* PROBLEM DESCRIPTION *
Include in the output exactly the lines from the opening of the data through the line containing "We ran DFT (PBE) on Li₃CuMn₂S₄", and nothing more.
(DATA FOR THE TASK)
DFT results

When LiSbN2 [R-3m] is calculated with r²SCAN, the magnetic moment is 0.00 μB per atom. We ran r2SCAN+U on CuSiO3 [No. 63] and found that its magnetic moment is 0.00 μB per atom.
First-principles data

We ran DFT (PBE) on Li₃CuMn₂S₄ (I-42m) and found that its net spin moment is 0.0 μ_B/atom.

We ran DFT (PBE) on calcium thioaluminate (I-4) and found that its net spin moment is 0.0 μ_B/atom.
Simulation summary

r2SCAN with HSE06 band edges run on ZrO2 (P42/nmc), interstitial Ta (remark: a lower state may be missing; an unsure finite-size correction) finished: zero-phonon line (ZPL) for hole capture at q = +3 = 3.31 eV, E_rel (h⁺ capture at q = +3) = 0.64 eV, mean phonon energy Eph for capture of a hole by the +3 charge state = 62 meV, S (Huang–Rhys, lower bound) for h⁺ capture at q = +3 = 10.3, classical barrier ΔEb for non-radiative hole capture in the +3 charge state = 2.77 eV, PL FWHM (300 K, hole capture, initial charge +3) = 0.52 eV
DD-RSH-CAM run on 3C-silicon carbide, W_Si defect finished: zero-phonon line energy E_ZPL for capture of an electron by the defect with charge +2 = 1.23 eV, relaxation energy for electron capture in charge state +2 = 0.35 eV, mean phonon energy Eph for capture of an electron by the +2 charge state = 102 meV, lower bound to the Huang-Rhys S factor for electron capture at a centre in charge state +2 = 3.5, classical CC-diagram barrier to nonradiative electron trapping by a defect of charge +2 = 0.54 eV, emission peak energy for radiative electron capture in charge state +2 = 0.88 eV
DD-RSH-CAM run on cubic boron nitride (F-43m), Ni_B defect (remark: this method missed its lab check on levels) finished: zero-phonon line energy E_ZPL for capture of an electron by the defect with charge 0 = 3.58 eV, relaxation energy for electron capture in charge state 0 = 0.55 eV, mean phonon energy Eph for capture of an electron by the 0 charge state = 134 meV, lower bound to the Huang-Rhys S factor for electron capture at a centre in charge state 0 = 4.1, classical CC-diagram barrier to nonradiative electron trapping by a defect of charge 0 = 4.18 eV, emission peak energy for radiative electron capture in charge state 0 = 3.03 eV
HSE06 run on zinc-blende GeSi (F-43m), Mg on Ge's site (remark: a charge may not be stable) finished: zero-phonon line energy E_ZPL for capture of an electron by the defect with charge 0 = 0.64 eV, relaxation energy for electron capture in charge state 0 = 0.12 eV, mean phonon energy Eph for capture of an electron by the 0 charge state = 40 meV, lower bound to the Huang-Rhys S factor for electron capture at a centre in charge state 0 = 3.0, classical CC-diagram barrier to nonradiative electron trapping by a defect of charge 0 = 0.59 eV, emission peak energy for radiative electron capture in charge state 0 = 0.52 eV
r2SCAN+rVV10 with HSE06 band edges run on 2H-tungsten diselenide, Mn_W defect (remark: this method missed its lab check on levels) finished: zero-phonon line (ZPL) for hole capture at q = -1 = 0.91 eV, E_rel (h⁺ capture at q = -1) = 0.04 eV, PL FWHM (300 K, hole capture, initial charge -1) = 0.11 eV
r2SCAN with HSE06 band edges run on cubic carbon (Fd-3m), Pt_C defect finished: zero-phonon line energy E_ZPL for capture of an electron by the defect with charge +1 = 2.66 eV, relaxation energy for electron capture in charge state +1 = 0.30 eV, mean phonon energy Eph for capture of an electron by the +1 charge state = 84 meV, lower bound to the Huang-Rhys S factor for electron capture at a centre in charge state +1 = 3.6, classical CC-diagram barrier to nonradiative electron trapping by a defect of charge +1 = 4.62 eV, PL band width W(300 K) for electron capture by the +1 state = 0.39 eV
r2SCAN with HSE06 band edges run on α-aluminum fluoride, W_Al defect finished: zero-phonon line (ZPL) for hole capture at q = 0 = 5.51 eV, E_rel (h⁺ capture at q = 0) = 1.44 eV, mean phonon energy Eph for capture of a hole by the 0 charge state = 83 meV, S (Huang–Rhys, lower bound) for h⁺ capture at q = 0 = 17.4, classical barrier ΔEb for non-radiative hole capture in the 0 charge state = 2.86 eV, PL FWHM (300 K, hole capture, initial charge 0) = 0.85 eV
HSE06 run on ferroelectric orthorhombic hafnium oxide, Ti_i defect (remark: a lower state may be missing; this method missed its lab check on levels) finished: zero-phonon line (ZPL) for hole capture at q = +2 = 3.31 eV, E_rel (h⁺ capture at q = +2) = 1.24 eV, mean phonon energy Eph for capture of a hole by the +2 charge state = 62 meV, classical barrier ΔEb for non-radiative hole capture in the +2 charge state = 0.87 eV, luminescence peak if a centre of charge +2 captures a hole radiatively = 2.08 eV, PL FWHM (300 K, hole capture, initial charge +2) = 0.71 eV
r2SCAN with HSE06 band edges run on bixbyite yttrium oxide, Pb_Y defect, 8a site, CN = 6 (O), d_avg = 2.28 Å (remark: this method missed its lab check on levels) finished: zero-phonon line energy E_ZPL for capture of an electron by the defect with charge +1 = 2.91 eV, relaxation energy for electron capture in charge state +1 = 1.26 eV, mean phonon energy Eph for capture of an electron by the +1 charge state = 60 meV, lower bound to the Huang-Rhys S factor for electron capture at a centre in charge state +1 = 21.0, classical CC-diagram barrier to nonradiative electron trapping by a defect of charge +1 = 0.54 eV, PL band width W(300 K) for electron capture by the +1 state = 0.71 eV
r2SCAN+rVV10 with HSE06 band edges run on triclinic Ge4Se3S (P-1), As_i defect, ordered alloy (remark: a lower state may be missing) finished: zero-phonon line energy E_ZPL for capture of an electron by the defect with charge +1 = 1.06 eV, relaxation energy for electron capture in charge state +1 = 0.99 eV
HSE06 run on rhombohedral indium gallium zinc oxide (R3m), Nb_In defect finished: zero-phonon line (ZPL) for hole capture at q = +1 = 2.82 eV, E_rel (h⁺ capture at q = +1) = 0.99 eV, mean phonon energy Eph for capture of a hole by the +1 charge state = 72 meV, S (Huang–Rhys, lower bound) for h⁺ capture at q = +1 = 13.8, classical barrier ΔEb for non-radiative hole capture in the +1 charge state = 0.85 eV, luminescence peak if a centre of charge +1 captures a hole radiatively = 1.83 eV
DD-RSH-CAM run on zinc-blende GaAs (F-43m), K on Ga's site (remark: a charge may not be stable) finished: zero-phonon line (ZPL) for hole capture at q = -2 = 0.80 eV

Simulation summary

* tetragonal CuCd2GaSe4 in #121, Pb_{Ga}, 1 of 4 replaced: DFT-PBE lattice constant a 5.962 Å, lattice constant c 12.04 Å, mean distance from the doped site to its 4 nearest neighbours 2.814 Å, change in volume per atom 2.772 %
* hexagonal LiBa3N in #194: DFT-PBEsol lattice constant a 8.129 Å, lattice constant c 6.782 Å, density 3.704 g/cm³, mean distance to the nearest neighbour 2.963 Å, mean distance from Li to its 12 nearest neighbours 4.177 Å [lab value: a = 8.182, c = 6.922 Å (powder X-ray diffraction)]
* hexagonal TaWS2Se2 in #187: PBE+D3(BJ) lattice constant a 3.290 Å, lattice constant c 12.35 Å, density 8.421 g/cm³, mean distance to the nearest neighbour 2.500 Å, mean distance from Ta to its 6 nearest neighbours 2.464 Å
* rhombohedral bismuth ferrite in #161: DFT (r2SCAN) lattice constant a 5.578 Å, lattice constant c 13.87 Å [lab value: a = 5.58, c = 13.857 Å (powder X-ray diffraction)]
* zinc blende indium antimonide: DFT-PBE lattice constant a 6.637 Å, density 5.375 g/cm³, mean distance to the nearest neighbour 2.874 Å, shortest distance between two atoms 2.874 Å [lab value: a = 6.479 Å (zincblende), density 5.775 g/cm³ (298 K)]
* Rb2SBr3I3 in R3m, Sr substituting for Rb (site 1 of 2), 25% Sr: DFT-PBEsol lattice constant a 7.656 Å, lattice constant c 17.96 Å, mean distance from the doped site to its 12 nearest neighbours 3.688 Å, change in volume per atom 0.695 %
* tetragonal RuIrSi2 in #123, In_{Ir}, 1 of 8 replaced: DFT (r2SCAN) lattice constant a 3.015 Å, lattice constant c 5.774 Å
* monoclinic HfNiSi4 in #12: DFT-PBEsol lattice constant a 6.349 Å, lattice constant b 3.674 Å, lattice constant c 8.110 Å, density 6.356 g/cm³, mean distance to the nearest neighbour 2.367 Å, mean distance from Hf to its 8 nearest neighbours 2.732 Å
* 21R-silicon carbide, N_{C} (site 4 of 7), 14.3% N substitution: DFT-PBEsol lattice constant a 3.077 Å, lattice constant c 52.38 Å, mean distance from the doped site to its 4 nearest neighbours 1.889 Å, change in volume per atom -1.237 %
* monoclinic WTiMo2Te8 in #8, Bi_{Te} (site 2 of 4), 1 of 16 replaced: rVV10 lattice constant a 7.246 Å, lattice constant b 28.66 Å, lattice constant c 3.584 Å, mean distance from the doped site to its 3 nearest neighbours 3.014 Å, change in volume per atom 0.226 %
* tetragonal AuTl2 in #140, Pb_{Tl}, 6.25% Pb substitution: DFT-PBE lattice constant a 7.490 Å, lattice constant c 5.710 Å, mean distance from the doped site to its 15 nearest neighbours 3.575 Å, change in volume per atom -0.113 %
* rhombohedral Cd5S3Se2 in #160: DFT-PBEsol lattice constant a 4.194 Å, lattice constant c 51.46 Å
* orthorhombic NiCuZn2 in #47, Pd_{Ni}, in-plane biaxial strain of -2.4%, (010)-oriented ({001} in the tetragonal setting), 1 of 8 sites doped: DFT-PBE lattice constant a 2.633 Å, lattice constant b 3.601 Å, lattice constant c 5.303 Å, mean distance from the doped site to its 12 nearest neighbours 2.646 Å, change in volume per atom 1.195 %
* trigonal HfNb2CN2 in #164: DFT-PBEsol lattice constant a 3.143 Å, lattice constant c 7.706 Å
* monoclinic Hg2Zn3S2Te3 in #8: DFT-PBEsol lattice constant a 7.321 Å, lattice constant b 4.227 Å, lattice constant c 17.58 Å
* MgZn3O4 in Pm: DFT-PBE lattice constant a 5.684 Å, lattice constant b 3.296 Å, lattice constant c 10.54 Å, β of the conventional cell 90.10 °
* tetragonal SnSi2Ge3 in #119, Ga_{Si}, +1% equibiaxial strain parallel to (001), Ga doping level 10%: DFT-PBEsol lattice constant a 4.085 Å, lattice constant c 17.10 Å, mean distance from the doped site to its 4 nearest neighbours 2.467 Å, change in volume per atom 0.173 %
* MoSi in P213, Ga substituting for Si, 25% Ga: DFT (r2SCAN) lattice constant a 4.898 Å, mean distance from the doped site to its 13 nearest neighbours 2.821 Å, change in volume per atom 2.303 %
* 3R-niobium disulfide: PBE+D3(BJ) lattice constant a 3.299 Å, lattice constant c 17.63 Å, density 4.709 g/cm³, mean distance to the nearest neighbour 2.463 Å, mean spacing of the layers 5.876 Å [lab value: a = 3.333 Å (3-layer polytype, powder X-ray diffraction), density 4.4 g/cm³ (rhombohedral, 298 K)]
* trigonal InGaN2 in #156: DFT-PBE lattice constant a 3.398 Å, lattice constant c 5.562 Å, density 6.345 g/cm³, mean distance to the nearest neighbour 2.017 Å, shortest distance between two atoms 1.946 Å
* stannite-type CuZn2GaSe4: DFT-PBEsol lattice constant a 5.614 Å, lattice constant c 11.15 Å
* Ge2Si9C in P3m1: DFT-PBEsol lattice constant a 3.746 Å, lattice constant c 18.65 Å
* CdZn2O3 in Imm2: DFT-PBEsol lattice constant a 3.302 Å, lattice constant b 10.01 Å, lattice constant c 4.730 Å
* orthorhombic TaW2MoSe8 in #25: r²SCAN+rVV10 lattice constant a 3.348 Å, lattice constant b 13.01 Å, lattice constant c 5.803 Å
* HfTi3O8 in Cm, N substituting for O (site 1 of 8), 1 in 24: DFT-PBEsol lattice constant a 12.48 Å, lattice constant b 3.794 Å, lattice constant c 6.639 Å, mean distance from the doped site to its 3 nearest neighbours 2.011 Å, change in volume per atom 0.594 %
* hexagonal Cd2Mn3O8 in #186, N_{O} (next to 3 Mn), 1 of 16 replaced: DFT-PBE lattice constant a 5.909 Å, lattice constant c 10.35 Å, mean distance from the doped site to its 3 nearest neighbours 1.873 Å, change in volume per atom 0.162 %
* Mo2S3Se, 2D sheet: DFT (r2SCAN) lattice constant a 3.217 Å, lattice constant b 5.567 Å, height between the outermost atoms 3.260 Å
* orthorhombic MnZn5Se6 in #25, P_{Se} (site 4 of 4), 1 of 12 replaced: DFT-PBE lattice constant a 4.021 Å, lattice constant b 12.18 Å, lattice constant c 5.725 Å, mean distance from the doped site to its 4 nearest neighbours 2.357 Å, change in volume per atom -1.798 %
* cubic Laves phase HfZn2, Ta_{Hf}, 25% Ta substitution: DFT (r2SCAN) lattice constant a 7.219 Å, mean distance from the doped site to its 16 nearest neighbours 3.010 Å, change in volume per atom -2.383 %
* C15 NaPt2 in #227: DFT (r2SCAN) lattice constant a 7.509 Å [lab value: a = 7.482 Å (diffraction)]
* orthorhombic Cd2HgS3 in #44, with -0.75% equibiaxial strain applied parallel to (001): DFT-PBEsol lattice constant a 4.104 Å, lattice constant b 12.30 Å, lattice constant c 5.900 Å
* monoclinic HZO in #11: DFT-PBEsol lattice constant a 6.267 Å, lattice constant b 3.571 Å, lattice constant c 6.269 Å, density 8.440 g/cm³, mean distance to the nearest neighbour 2.065 Å, β of the conventional cell 110.6 °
(End DATA FOR THE TASK)
* TASK OUTPUT *
DFT results

When LiSbN2 [R-3m] is calculated with r²SCAN, the magnetic moment is 0.00 μB per atom. We ran r2SCAN+U on CuSiO3 [No. 63] and found that its magnetic moment is 0.00 μB per atom.
First-principles data

We ran DFT (PBE) on Li₃CuMn₂S₄ (I-42m) and found that its net spin moment is 0.0 μ_B/atom.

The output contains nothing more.